Fateless - Imre Kertesz

"What ? Do you still want to live" , the German voice was heard being told to the one of the body thrown to the cart before taken away for clearing, fourteen year old Gyuri hoped it was not going to be painful. I would like to live a little bit longer in this beautiful concentration camp.

Anther story of endurance and survival of the Auschwitz and Buchenwald being told years after the end of 2nd worldwar. The literary world has given us so many untold stories of survival and here is one of the important book, may not be the best ( of what I read I liked Elie Weisel )
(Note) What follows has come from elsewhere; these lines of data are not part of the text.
DFT results

formula, case, theory, remark, result
TS1 for Si–Sn bond cleavage in SiH2(OH)-SnH3 (SiGeSn cluster model) by aqueous HF2⁻, "3 further explicit waters, etchant at 1 mol/L, direct path with no adduct; at this point: Si-F forms, Si-Sn breaks and 2 H transfers", ωB97M-V/SMD//B3LYP-D4, -, Wiberg bond index of the Si–Sn bond to the leaving group 0.88; IAO net charge q(Si) of the central atom 0.90 e; IAO atomic charge on the departing Sn atom 0.34 e; Si-F Wiberg bond order (forming bond) 0.14
"Kr–Re pair (neutral atoms, isolated)", "zero of energy at infinitely separated atoms, lowest electronic state obtained", scalar-relativistic PBE0, not checked against measurements, interaction potential at an internuclear distance of 0.35 Å 9184.6 eV; interaction potential at an internuclear distance of 0.4 Å 6298.3 eV; interaction potential at an internuclear distance of 0.45 Å 4446.1 eV; interaction potential at an internuclear distance of 0.5 Å 3175.4 eV; interaction potential at an internuclear distance of 0.6 Å 1664.3 eV; interaction potential at an internuclear distance of 0.7 Å 941.5 eV
gas-phase ion-pair formation e⁻ + SiMe2(NHMe) → SiMe2⁻ + NHMe⁺ (rearranged) + e⁻, -, B2GP-PLYP-D3(BJ)//ωB97X-D3(BJ), not checked against measurements, 0 K thermochemical limit for the reaction 8.75 eV
amorphous Si3N4 with 4.3 NH2 and 4.3 NH per nm², "full inhibitor layer of pinacolborane (bound by HBpin + H* → BC6H12O2* + H2), 1.16 nm² cell, 1.7 molecules per nm²", HSE06-D3(BJ)//r2SCAN+rVV10, r2SCAN+rVV10 missed its lab check on layers' densities and losses; one patch of a glass that a learned potential made; the slab has a lower form, total reaction energy of the layer divided by its number of molecules -1.25 eV; reaction energy for reinstating the most weakly bound molecule in the layer -1.27 eV
gas-phase reaction Cu(hfac)(thf) → Cu(hfac) + THF, "hfac: hexafluoroacetylacetonato, thf: tetrahydrofuran", a collision-limit estimate on PBE0-D3(BJ), not checked against measurements, "log10(k∞,max/s⁻¹) at 200 °C 6.7; log10(k∞,max/s⁻¹) at 300 °C 8.8; log10(k∞,max/s⁻¹) at 400 °C 10.2"
"ionizing electron–RuH(CO)4 collision in the gas phase that yields the RuH(CO)3 cation, a neutral CO fragment and 2 free electrons", -, PBE0-D3(BJ)//ωB97X-D3(BJ), not checked against measurements, 0 K thermochemical limit for the reaction 8.88 eV
P21/c HfO2 with 12.5% of the cations replaced by Ti, "epitaxially strained to the (111) plane of the polar phase at -2% biaxial strain, in its own lowest-energy orientation, single Hf28Ti4O64 SQS", r2SCAN+rVV10, the monoclinic phase is strongly distorted, mass density ρ 9.603 g/cc; ω_eff of the polar phonons 275 cm^-1
Mo(110) with its terrace covered by 0.9 F per nm², "etch step *Mo + *F → MoF(g) (the Mo is an adatom, and takes F from the terrace), in-plane supercell area: 1.12 nm2", r2SCAN+rVV10, -, Mo-F separation at the saddle point (bond formed in the reaction) 2.80 Å; Mo–F separation at the saddle point (shortest of 3 bonds broken in the reaction) 3.04 Å; Mo–F separation at the saddle point (longest of 3 bonds broken in the reaction) 5.39 Å; lower limit of the imaginary vibrational frequency at the transition state 138 cm^-1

First-principles data

formula; space group; case; method; result
FeCoSi; Pnma, #62; -; WC; "density of states within about 0.4 eV of the Fermi level 1.159 states/eV per atom; spin polarisation near the Fermi level -23.72 %; largest spin moment on one atom 1.074 μB"
Ti₃Nb₂VN₆; Pmm2, #25; -; DFT-LDA; density of states within about 0.4 eV of the Fermi level 0.507 states/eV per atom
CaAg₂TeSe₄; Imma, #74; neutral vacant Ag site (VAg) (site 1 of 2), periodic cell with 32 atoms; DFT (r2SCAN); density of states within about 0.4 eV of the Fermi level 0.349 states/eV per atom
Hf2S; P63/mmc; Sr substituting for Hf, 1 in 16; HISS; density of states within about 0.4 eV of the Fermi level 0.191 states/eV per atom
Ta₄MoSSe₉; R3m, #160; neutral S-on-Se antisite (SSe) (site 1 of 9), periodic cell with 45 atoms; HSE06+D3(BJ); density of states within about 0.4 eV of the Fermi level 0.443 states/eV per atom
Ba₈RhAu₄; R3̄m, #166; -; rev-vdW-DF2; density of states within about 0.4 eV of the Fermi level 0.661 states/eV per atom
Pd2Al; Pnma; -; SCAN; density of states within about 0.4 eV of the Fermi level 0.347 states/eV per atom
AlB2-type YB₂; -; W at the Y position (WY), substituted fraction x = 1/18; TM; density of states within about 0.4 eV of the Fermi level 0.296 states/eV per atom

According to r²SCAN, CsRu2As2 (cesium ruthenium arsenide) [I4/mmm, tetragonal] has a phonon contribution to the resistivity at T = 300 K along the best-conducting axis of 22.79 micro-ohm cm.
At the GGA-PBEsol level, TaFeRu2 [Fm-3m] shows a phonon contribution to the resistivity at T = 300 K along the best-conducting axis of 16.25 micro-ohm cm, a mean current spin polarization ⟨P⟩ (e-ph scattering only) of 29 %, an abs(mean current spin polarization), e–ph scattering only of 29 % and a largest phonon-limited transport spin polarisation along any direction of 29 %.
At the r²SCAN level, the La-Y-Au compound LaYAu2 [Amm2, orthorhombic] shows a phonon contribution to the resistivity at T = 300 K along the best-conducting axis of 28.32 micro-ohm cm, a resistivity anisotropy ρ_max/ρ_min of 1.37, a phonon contribution to the resistivity at 77 K (Ziman formula, r2SCAN meta-GGA) of 6.74 micro-ohm cm, a temperature coefficient of the phonon-limited resistivity at 300 K in r2SCAN of 0.343 % per K, a Drude relaxation time at 300 K (r2SCAN) of 11.7 fs and a ħω_p (r²SCAN) of 3.62 eV.
According to GGA-PBEsol, AuIn2 [Fm-3m] has a phonon contribution to the resistivity at T = 300 K along the best-conducting axis of 7.71 micro-ohm cm, a resistivity anisotropy ρ_max/ρ_min of 1.00, a Ziman resistivity ρ_e-ph at T = 77 K of 1.65 micro-ohm cm, a relative temperature coefficient of the electron-phonon resistivity, d(ln ρ)/dT, at 300 K of 0.34 % per K, an electron mean free time in the Drude model at 300 K of 11.6 fs and a plasma frequency (PBEsol) of 7.39 eV.
According to GGA-PBEsol, MgAg [I41/amd] has a phonon contribution to the resistivity at T = 300 K along the best-conducting axis of 3.80 micro-ohm cm, a resistivity anisotropy ρ_max/ρ_min of 1.90 and a line resistivity at 8 nm linewidth and 300 K (square cross-section) of 16.3 micro-ohm cm.
At the GGA-PBEsol level, the Li-Pt-Ga compound Li2PtGa [F-43m, cubic] shows a phonon contribution to the resistivity at T = 300 K along the best-conducting axis of 8.46 micro-ohm cm, a resistivity anisotropy ρ_max/ρ_min of 1.00, a Ziman resistivity ρ_e-ph at T = 77 K of 1.45 micro-ohm cm, a relative temperature coefficient of the electron-phonon resistivity, d(ln ρ)/dT, at 300 K of 0.37 % per K, an electron mean free time in the Drude model at 300 K of 10.5 fs and a plasma frequency (PBEsol) of 7.44 eV.
According to GGA-PBEsol, the Li-Mg-Pd compound LiMgPd2 [Fm-3m, cubic] has a phonon contribution to the resistivity at T = 300 K along the best-conducting axis of 3.09 micro-ohm cm, a resistivity anisotropy ρ_max/ρ_min of 1.00, a Ziman resistivity ρ_e-ph at T = 77 K of 0.53 micro-ohm cm, a relative temperature coefficient of the electron-phonon resistivity, d(ln ρ)/dT, at 300 K of 0.37 % per K, an electron mean free time in the Drude model at 300 K of 37.6 fs and a plasma frequency (PBEsol) of 6.48 eV.
According to GGA-PBEsol, RhTe2 (rhodium telluride) [C2/m, monoclinic] has a phonon contribution to the resistivity at T = 300 K along the best-conducting axis of 17.80 micro-ohm cm, a resistivity anisotropy ρ_max/ρ_min of 5.65, a Ziman resistivity ρ_e-ph at T = 77 K of 4.40 micro-ohm cm, a relative temperature coefficient of the electron-phonon resistivity, d(ln ρ)/dT, at 300 K of 0.357 % per K, an electron mean free time in the Drude model at 300 K of 35.2 fs and a plasma frequency (PBEsol) of 2.30 eV.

First-principles data

1. trigonal MgBiKI6 (space group P312, no. 149): r2SCAN+rVV10 shifted to the HSE06 gap long-wavelength refractive index 2.19, electronic contribution to the dielectric constant 4.78, index of refraction n for 589 nm light 2.34, birefringence in the long-wavelength limit 0.066, birefringence Δn at 589 nm 0.092, reciprocal dispersive power 9.6
2. tetragonal Sn6Fe4La (space group I-42m, no. 121): r²SCAN G 24.6 GPa, elastic modulus (E) 66.7 GPa, Poisson ratio 0.35, theoretical density 7.67 g/cm3, inverse volume compressibility 75.3 GPa, universal anisotropy index A^U 5.3
3. zinc-blende indium monobismuthide: r2SCAN+rVV10 electron occupation of the 5s subshell per indium atom 1.2, In 5s-band center vs. E_F (occupied states) -5.61 eV, electron occupation of the 5p subshell per indium atom 1.8, electron occupation of the 6s subshell per bismuth atom 1.6, Bi 6s-band center vs. E_F (occupied states) -11.01 eV, electron occupation of the 6p subshell per bismuth atom 3.4
4. monoclinic Ba2VO7P (space group Cm, no. 8): r2SCAN+SOC VB spin splitting 0.00 meV, spin splitting Δ_CB 0.00 meV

Computed values

MS0 gives Nb₄B₂SnGe (P-6m2) a density of states N(E) averaged over approximately EF ± 0.4 eV of 0.448 states/eV per atom.

r²SCAN+SOC gives Ba₃SrBi₂S (Immm) a calculated VBM–CBM gap of 0.45 eV.

DFT (LDA) gives ZrSnO₄ (I4₁/a) (remark: doubtful: it includes the strain energy of another functional's geometry) an energy relative to the composition-weighted average of ZrO₂ and SnO₂ in their P42/nmc forms of -17.34 meV atom⁻¹.

hybrid DFT (HSE06) gives the (010) surface of CaSn2S5 (P-1) (12.8 Å film) a mean nearest-neighbor separation of 2.437 Å, a z_max − z_min of the slab's atomic positions of 12.72 Å and a shortest interatomic distance d_min of 2.308 Å.

hybrid DFT (HSE06) predicts that HfZr₂Cr₂N₅(1 0 0) surface (C2/m) (10.4 Å film) (remark: doubtful: it includes the strain energy of another functional's geometry) has a γ_surf of 1.69 J/m^2.

DFT (LDA) gives a 2D sheet of MnTa₂S₆ (C2/m) (2 layers) a total magnetic moment per atom of 0.13 μB/atom.

DFT (LDA) predicts that Mg₄Ag₃Ge(11-20) surface (R-3m) (11.6 Å film) has a vacuum work function of 3.92 eV.

DFT (r2SCAN) gives PdNi₃(0 1 0) surface (C2/m) (6.4 Å film) a total magnetic moment per atom of 0.74 μB/atom.

DFT (r2SCAN) gives CdHgZn₂Te₄(0 1 0) surface (Cm) (8.8 Å film) an ionization energy of 5.47 eV.

TM gives NbMoN (P4/nmm) a density of states N(E) averaged over approximately EF ± 0.2 eV of 0.301 states/eV per atom.

HSE12s predicts that the neutral Ti vacancy in TiCoAl (Cmcm) (36-atom cell) has a density of states N(E) averaged over approximately EF ± 0.4 eV of 0.384 states/eV per atom.

SevenNet-0 (machine-learned potential) gives Fe₇PdB₄ (Imma) (middle pair) a defect–defect interaction energy (negative if attractive) of -0.161 eV.

r²SCAN+rVV10 gives phi-Mn₃Al₁₀ a net magnetic moment of the simulation cell (spin only) of 10.65 μ_B and a largest atomic spin magnetic moment of 2.090 μ_B.

DFT (r2SCAN) predicts that the (11-20) surface of Y2BiTe (R-3m) (10.9 Å film) has a vacuum work function of 3.17 eV.

hybrid DFT (HSE06) predicts that Co substituting for Si (site 3 of 3) in Si4GeSn3 (Pmm2) (1 in 16) (remark: doubtful: it includes the strain energy of another functional's geometry) has a substitutional energy of 1.36 eV.

DFT (r2SCAN) predicts that Rh₄CoNi₅ (C2/m) has an a-axis lattice constant of 13.20 Å, a b-axis lattice constant of 3.665 Å, a cell length c of 5.137 Å, a ρ of 10.46 g/cm3, a mean nearest-neighbor separation of 2.539 Å and a cell angle beta (conventional cell) of 102.7 deg.

SevenNet-l3i5 (machine-learned potential) predicts that the neutral O vacancy in Ba₂ZrRuO₆ (Fm-3m) (30-atom cell, from the pure elements) has an E_form of 4.13 eV.

rev-vdW-DF2 gives the neutral Hg vacancy (site 3 of 3) in Cd₂Hg₃S₃Se₂ (Imm2) (30-atom cell, from the pure elements) (remark: doubtful: it includes the strain energy of another functional's geometry) an E_form of 2.09 eV.

DFT (r2SCAN) gives a neutral In-on-Rh antisite defect (site 1 of 3) in Ca₂Rh₄InGa₃ (P-4m2) (30-atom cell) a density of states N(E) averaged over approximately EF ± 0.4 eV of 0.427 states/eV per atom.

PET-OMAD-S (machine-learned potential) gives InGaNAs(0 1 0) surface (Cm) (7.4 Å film) a γ_surf of 0.33 J/m^2.

DFT-PBEsol predicts that Cu₂SiSe₃(0 1 0) surface (Cc) (11.6 Å film) has a γ_surf of 0.38 J/m^2.

r²SCAN+rVV10 predicts that neutral interstitial H in V₂ReMoS₈ (Pmm2) (24-atom cell, from the pure elements) has an E_form of 0.04 eV.

v2-sregTM gives ZrPtGe(0 1 0) surface (Pnma) (7.9 Å film) a density of states N(E) averaged over approximately EF ± 0.2 eV of 0.670 states/eV per atom.

r²SCAN+D3(BJ) predicts that Zr₅In (Cmmm) has a density of states N(E) averaged over approximately EF ± 0.2 eV of 1.084 states/eV per atom.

{"compound": "tetragonal indium phosphide", "space_group": "I-4m2", "system": "Sn substitutional on In (SnIn), -0.5% biaxial strain in the (001) plane, 1/16 doping", "method": "PBE", "lattice constant a [Å]": 4.192, "lattice constant c [Å]": 6.037, "mean distance from the doped site to its 4 nearest neighbours [Å]": 2.578, "change in volume per atom [%]": 0.849}
{"compound": "orthorhombic titanium orthosilicate", "space_group": "Cmmm", "system": "(1 0 0) surface, 9.4 Å slab", "method": "PBEsol", "electron affinity [eV]": 6.85}
{"compound": "InGaSe2", "space_group": "Cm", "system": "sheet, 1 layer", "method": "r2SCAN+D3(BJ)", "remark": "doubtful", "electron affinity [eV]": 3.52}
{"compound": "orthorhombic Ag2PdSn", "space_group": "Pmmn", "system": "(1 0 0) surface, 4.6 Å slab", "method": "LDA", "density of states within about 0.2 eV of the Fermi level [states/eV per atom]": 0.540}
{"compound": "beta-germanium nitride", "space_group": "P6_3/m", "system": "(0001) surface, 7.7 Å slab", "method": "PBEsol", "ionization energy [eV]": 6.00}
{"compound": "L1₀-ordered AuAg", "system": "(1 1 0) surface, 4.1 Å slab", "method": "PBE", "surface energy [J/m2]": 0.89}
{"compound": "1T-platinum diselenide", "system": "neutral antisite Pt on the Se sublattice (PtSe), (0001)-oriented, in-plane biaxial strain of +2.4%, supercell size 27 atoms", "method": "rev-vdW-DF2", "density of states within about 0.4 eV of the Fermi level [states/eV per atom]": 0.260}
{"compound": "tetragonal divanadium nitride", "space_group": "I4_1/amd", "method": "PBEsol", "lattice constant a [Å]": 3.966, "lattice constant c [Å]": 7.950, "density [g/cm³]": 6.156, "mean distance to the nearest neighbour [Å]": 1.928, "shortest distance between two atoms [Å]": 1.928, "measured": "V2N (P-31m): density = 5.99 g/cm³"}
{"compound": "orthorhombic ordered GaP0.5As0.5", "space_group": "Pmc2_1", "system": "(1 1 0) surface, 6.9 Å slab", "method": "PW91", "ionization energy [eV]": 5.21}
{"compound": "orthorhombic platinum silicide", "space_group": "Pnma", "system": "neutral missing Si atom (VSi), 32-atom host supercell", "method": "PBEsol", "density of states within about 0.4 eV of the Fermi level [states/eV per atom]": 0.231}
{"compound": "SnGe", "space_group": "R-3m", "system": "(0001) surface, 14.1 Å film, hydrogen-capped", "method": "PBEsol", "distance between the film's outermost nuclei other than H [Å]": 11.17, "shortest distance between two atoms other than H [Å]": 2.455}
{"compound": "orthorhombic ordered Zr0.5Ti0.5Ge", "space_group": "Amm2", "system": "(0 1 0) surface, 7.7 Å slab", "method": "LDA", "density of states within about 0.2 eV of the Fermi level [states/eV per atom]": 0.735}
{"compound": "monoclinic GaAlSiO5", "space_group": "Pc", "method": "r2SCAN", "mean electron mass [m_e]": 0.42}
{"compound": "trigonal Nb2CN", "space_group": "P-3m1", "system": "Ta substitutional on Nb (TaNb), +2% biaxial strain in the (0001) plane, 1/18 doping", "method": "PBEsol", "lattice constant a [Å]": 3.073, "lattice constant c [Å]": 5.369, "mean distance from the doped site to its 6 nearest neighbours [Å]": 2.216, "change in volume per atom [%]": 0.021}
{"compound": "InGa2AlO6", "space_group": "R3", "method": "MACE-MPA-0 (machine-learned potential)", "elastic Debye temperature [K]": 564.8}
{"compound": "InGaAl2Se2S4", "space_group": "Pm", "method": "PET-OMat-S (machine-learned potential)", "energy of formation [eV/atom]": -0.74}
Computed values

In2Ti3Se6 (C2/m)
functional: MACE-MPA-0 (machine-learned potential)
formation energy per atom: -0.94 eV atom⁻¹

ordered In0.5Al0.5P (Pmm2), neutral vacant indium site (site 3 of 3), vs. pure elements, 24 atoms/cell
functional: DFT (PBEsol)
formation enthalpy: 4.43 eV

NbWSSe3 (Pmn21), sheet, 2 layers
functional: HSE06+D3(BJ)
theoretical band gap: 0.00 eV

ZrS2IBr (P-1), sheet, 1 layer
functional: DFT (LDA)
remark: doubtful: it includes the strain energy of another functional's geometry
formation energy per atom: -1.44 eV atom⁻¹

CuAgRuO4 (Imma), neutral silver-on-ruthenium antisite, vs. pure elements, 28 atoms/cell
functional: r²SCAN+D3(BJ)-ATM
remark: doubtful: it includes the strain energy of another functional's geometry
formation enthalpy: 3.78 eV

CaMg5Se6 (C2/m), neutral Mg vacancy (site 2 of 3), 36-atom cell, from the pure elements
functional: DFT (PBEsol)
formation enthalpy: 4.44 eV

Cs3K2AgSb2 (R-3m)
functional: DFT (LDA)
remark: doubtful
reciprocal of the direction-averaged inverse hole effective mass: 1.130 m_e

Zn2HgO3 (Fdd2), (010) face, 10.2 Å thick layer
functional: DFT (PBEsol)
VBM depth below vacuum: 5.76 eV

MnScGe (Pnma)
functional: DFT (r2SCAN)
remark: not the ground state
formation energy per atom: -0.68 eV atom⁻¹

IrSbTe (Pca2_1)
functional: DFT (r2SCAN)
cell volume per atom: 22.3 A^3/atom

Ga4Pd4La3 (Immm)
functional: hybrid DFT (HSE06)
density of states within about 0.4 eV of the Fermi energy: 0.594 states/eV per atom

Mn2Sr3O7 (I4/mmm), neutral vacant manganese site, 48-atom simulation cell
functional: DFT (r2SCAN)
remark: not the ground state
net spin magnetisation per cell: 17.09 μB
max. atomic spin moment m_s: 2.551 μB

CuAg8 (P-31m), (0001) face, 13.9 Å thick layer
functional: hybrid DFT (HSE06)
remark: doubtful: it includes the strain energy of another functional's geometry
surface energy: 0.80 J m⁻²

ordered Hf0.5Ti0.5Se1.5Te0.5 (P2_1/m), neutral selenium self-interstitial, vs. pure elements, 24 atoms/cell
functional: r²SCAN+D3(BJ)
formation enthalpy: 1.38 eV

Y4SbAsSe2 (P2/m), gallium replacing arsenic, substitution level 1/4
functional: DFT (LDA)
remark: doubtful: it includes the strain energy of another functional's geometry
substitution energy: 2.09 eV

NiRh2YSi2 (Imma), neutral rhodium-on-silicon antisite, 36-atom simulation cell
functional: SOGGA
density of states within about 0.4 eV of the Fermi energy: 0.389 states/eV per atom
1. Zr6FePd2 (P-62m): r2SCAN optical dielectric constant (real part, 633 nm) -5.8, optical dielectric constant (imaginary part, 633 nm) 23
2. NdPdAs (P6_3/mmc): r2SCAN optical dielectric constant (real part, 633 nm) 7.3, optical dielectric constant (imaginary part, 633 nm) 21
3. Mg3Rh3Si8 (F-43m): r2SCAN optical dielectric constant (real part, 633 nm) 1.7, optical dielectric constant (imaginary part, 633 nm) 21
4. La2CoRuSi2 (P-4m2): r2SCAN optical dielectric constant (real part, 633 nm) 7.0, optical dielectric constant (imaginary part, 633 nm) 16
5. Pd6BiSb (Pmma): r2SCAN optical dielectric constant (real part, 633 nm) -5.5, optical dielectric constant (imaginary part, 633 nm) 19
6. Sc5Pd4Al (P4/mmm): r2SCAN optical dielectric constant (real part, 633 nm) -4.9, optical dielectric constant (imaginary part, 633 nm) 10
7. Sr3Cu2O7 (I4/mmm): r2SCAN optical dielectric constant (real part, 633 nm) -3.8, optical dielectric constant (imaginary part, 633 nm) 7.7
8. RhNb3Te6 (P6_322): r2SCAN optical dielectric constant (real part, 633 nm) 8.1, optical dielectric constant (imaginary part, 633 nm) 12
9. Cu2SeS (P-4m2): r2SCAN optical dielectric constant (real part, 633 nm) -5.9, optical dielectric constant (imaginary part, 633 nm) 1.1
10. La4Ge3 (I-43d): r2SCAN optical dielectric constant (real part, 633 nm) 6.8, optical dielectric constant (imaginary part, 633 nm) 14
11. Mo2P3 (C2/m): r2SCAN optical dielectric constant (real part, 633 nm) 9.0, optical dielectric constant (imaginary part, 633 nm) 16
12. TiNb4B6 (Cmmm): r2SCAN optical dielectric constant (real part, 633 nm) 1.5, optical dielectric constant (imaginary part, 633 nm) 20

Imre Kertesz, the winner of Nobel Prize for Literature in the year 2002 comes out with his version of the concentration camp in the eyes of a 14 year old boy from Hungary. This book, which is said to be semi-autobiographical focusses on the endurance and survival of the young boy. The novel starts with a holiday in school for Gyuri as his father was asked to join the labor service from the next day. They wanted to spend the day together. Within few months,he too was asked to disembark the vehicle he was travelling to work and was joined the other group of people from Hungary in a train to Auschwitz and later to Buchenwald. On arrival, he join the elders lying about his age and he see the boys, injured and unfit being taken away, presumably to the gas chambers as he hear later.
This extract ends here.